Your objective
From the listing below, copy each line that contains the word "minimum".

Given entries
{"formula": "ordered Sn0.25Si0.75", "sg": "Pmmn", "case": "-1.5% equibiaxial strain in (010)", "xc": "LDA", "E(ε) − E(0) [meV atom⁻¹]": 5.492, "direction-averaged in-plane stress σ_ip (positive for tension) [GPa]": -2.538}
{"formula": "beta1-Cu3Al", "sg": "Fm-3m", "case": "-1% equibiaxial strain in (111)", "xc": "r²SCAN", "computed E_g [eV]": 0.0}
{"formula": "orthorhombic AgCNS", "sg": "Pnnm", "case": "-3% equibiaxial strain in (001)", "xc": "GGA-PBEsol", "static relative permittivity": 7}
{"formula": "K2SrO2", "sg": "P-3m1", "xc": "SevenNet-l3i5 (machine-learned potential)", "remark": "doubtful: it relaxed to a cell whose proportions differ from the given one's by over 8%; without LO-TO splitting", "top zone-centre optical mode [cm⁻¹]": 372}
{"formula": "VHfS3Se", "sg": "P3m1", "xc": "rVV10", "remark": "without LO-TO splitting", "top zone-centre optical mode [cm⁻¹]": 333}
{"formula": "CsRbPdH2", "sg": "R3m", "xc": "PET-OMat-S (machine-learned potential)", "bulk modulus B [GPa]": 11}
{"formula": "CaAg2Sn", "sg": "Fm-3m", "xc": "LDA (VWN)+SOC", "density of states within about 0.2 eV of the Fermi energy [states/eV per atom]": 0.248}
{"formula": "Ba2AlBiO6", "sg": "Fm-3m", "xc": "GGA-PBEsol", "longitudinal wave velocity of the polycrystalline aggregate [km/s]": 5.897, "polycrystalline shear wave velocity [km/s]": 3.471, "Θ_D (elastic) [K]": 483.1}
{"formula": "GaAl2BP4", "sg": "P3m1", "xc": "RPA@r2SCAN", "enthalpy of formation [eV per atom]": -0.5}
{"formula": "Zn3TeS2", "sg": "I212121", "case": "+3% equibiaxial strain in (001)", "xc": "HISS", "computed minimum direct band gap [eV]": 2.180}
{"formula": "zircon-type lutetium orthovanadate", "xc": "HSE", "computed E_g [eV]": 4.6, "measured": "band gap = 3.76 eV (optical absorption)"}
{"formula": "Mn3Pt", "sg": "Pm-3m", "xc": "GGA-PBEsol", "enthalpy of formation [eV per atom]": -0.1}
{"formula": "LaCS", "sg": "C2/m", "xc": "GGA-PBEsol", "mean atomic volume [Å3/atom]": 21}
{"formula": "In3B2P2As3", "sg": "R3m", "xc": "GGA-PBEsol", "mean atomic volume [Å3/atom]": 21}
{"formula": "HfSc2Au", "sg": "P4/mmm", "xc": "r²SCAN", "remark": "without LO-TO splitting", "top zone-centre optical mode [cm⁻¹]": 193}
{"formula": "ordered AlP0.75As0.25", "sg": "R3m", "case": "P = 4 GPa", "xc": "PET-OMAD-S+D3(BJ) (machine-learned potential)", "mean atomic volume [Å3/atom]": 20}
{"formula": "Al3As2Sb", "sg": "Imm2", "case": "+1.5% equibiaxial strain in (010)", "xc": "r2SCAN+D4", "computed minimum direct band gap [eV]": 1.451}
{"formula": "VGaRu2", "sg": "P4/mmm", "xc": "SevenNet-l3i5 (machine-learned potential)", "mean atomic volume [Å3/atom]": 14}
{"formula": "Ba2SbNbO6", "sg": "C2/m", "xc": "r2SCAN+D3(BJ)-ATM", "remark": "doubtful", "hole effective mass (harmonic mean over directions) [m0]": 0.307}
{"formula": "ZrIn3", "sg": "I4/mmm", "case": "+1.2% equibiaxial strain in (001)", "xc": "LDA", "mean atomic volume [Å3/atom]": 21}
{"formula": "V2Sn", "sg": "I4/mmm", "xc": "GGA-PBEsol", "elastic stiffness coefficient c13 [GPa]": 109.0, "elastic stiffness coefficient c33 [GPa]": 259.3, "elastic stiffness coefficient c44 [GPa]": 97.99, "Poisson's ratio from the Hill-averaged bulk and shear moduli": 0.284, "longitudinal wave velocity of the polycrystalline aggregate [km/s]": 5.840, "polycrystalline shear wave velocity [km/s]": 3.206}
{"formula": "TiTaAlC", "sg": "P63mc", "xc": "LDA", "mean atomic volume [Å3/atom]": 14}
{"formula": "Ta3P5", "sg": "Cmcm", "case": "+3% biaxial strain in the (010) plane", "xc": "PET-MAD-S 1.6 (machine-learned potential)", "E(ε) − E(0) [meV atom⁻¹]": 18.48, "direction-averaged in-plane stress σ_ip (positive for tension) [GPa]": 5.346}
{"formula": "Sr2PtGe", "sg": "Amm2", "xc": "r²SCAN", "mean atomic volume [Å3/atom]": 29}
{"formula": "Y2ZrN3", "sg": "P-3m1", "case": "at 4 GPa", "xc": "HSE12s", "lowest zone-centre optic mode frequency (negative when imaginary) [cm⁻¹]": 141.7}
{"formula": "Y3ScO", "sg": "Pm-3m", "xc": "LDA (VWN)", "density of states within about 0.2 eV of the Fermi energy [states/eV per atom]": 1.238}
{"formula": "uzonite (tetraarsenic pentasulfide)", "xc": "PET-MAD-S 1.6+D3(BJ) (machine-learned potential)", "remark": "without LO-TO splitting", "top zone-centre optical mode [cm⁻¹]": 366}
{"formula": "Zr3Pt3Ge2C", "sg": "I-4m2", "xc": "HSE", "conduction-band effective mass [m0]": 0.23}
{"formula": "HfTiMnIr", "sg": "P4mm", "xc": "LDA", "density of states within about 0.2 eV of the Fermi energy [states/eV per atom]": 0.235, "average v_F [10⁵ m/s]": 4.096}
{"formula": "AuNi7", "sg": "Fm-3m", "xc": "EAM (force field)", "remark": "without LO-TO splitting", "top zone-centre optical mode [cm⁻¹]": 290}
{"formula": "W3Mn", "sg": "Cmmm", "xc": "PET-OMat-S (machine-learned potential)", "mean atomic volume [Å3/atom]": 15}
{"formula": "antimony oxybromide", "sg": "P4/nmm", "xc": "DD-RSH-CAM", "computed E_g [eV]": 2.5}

Your solution
{"formula": "Zn3TeS2", "sg": "I212121", "case": "+3% equibiaxial strain in (001)", "xc": "HISS", "computed minimum direct band gap [eV]": 2.180}
{"formula": "Al3As2Sb", "sg": "Imm2", "case": "+1.5% equibiaxial strain in (010)", "xc": "r2SCAN+D4", "computed minimum direct band gap [eV]": 1.451}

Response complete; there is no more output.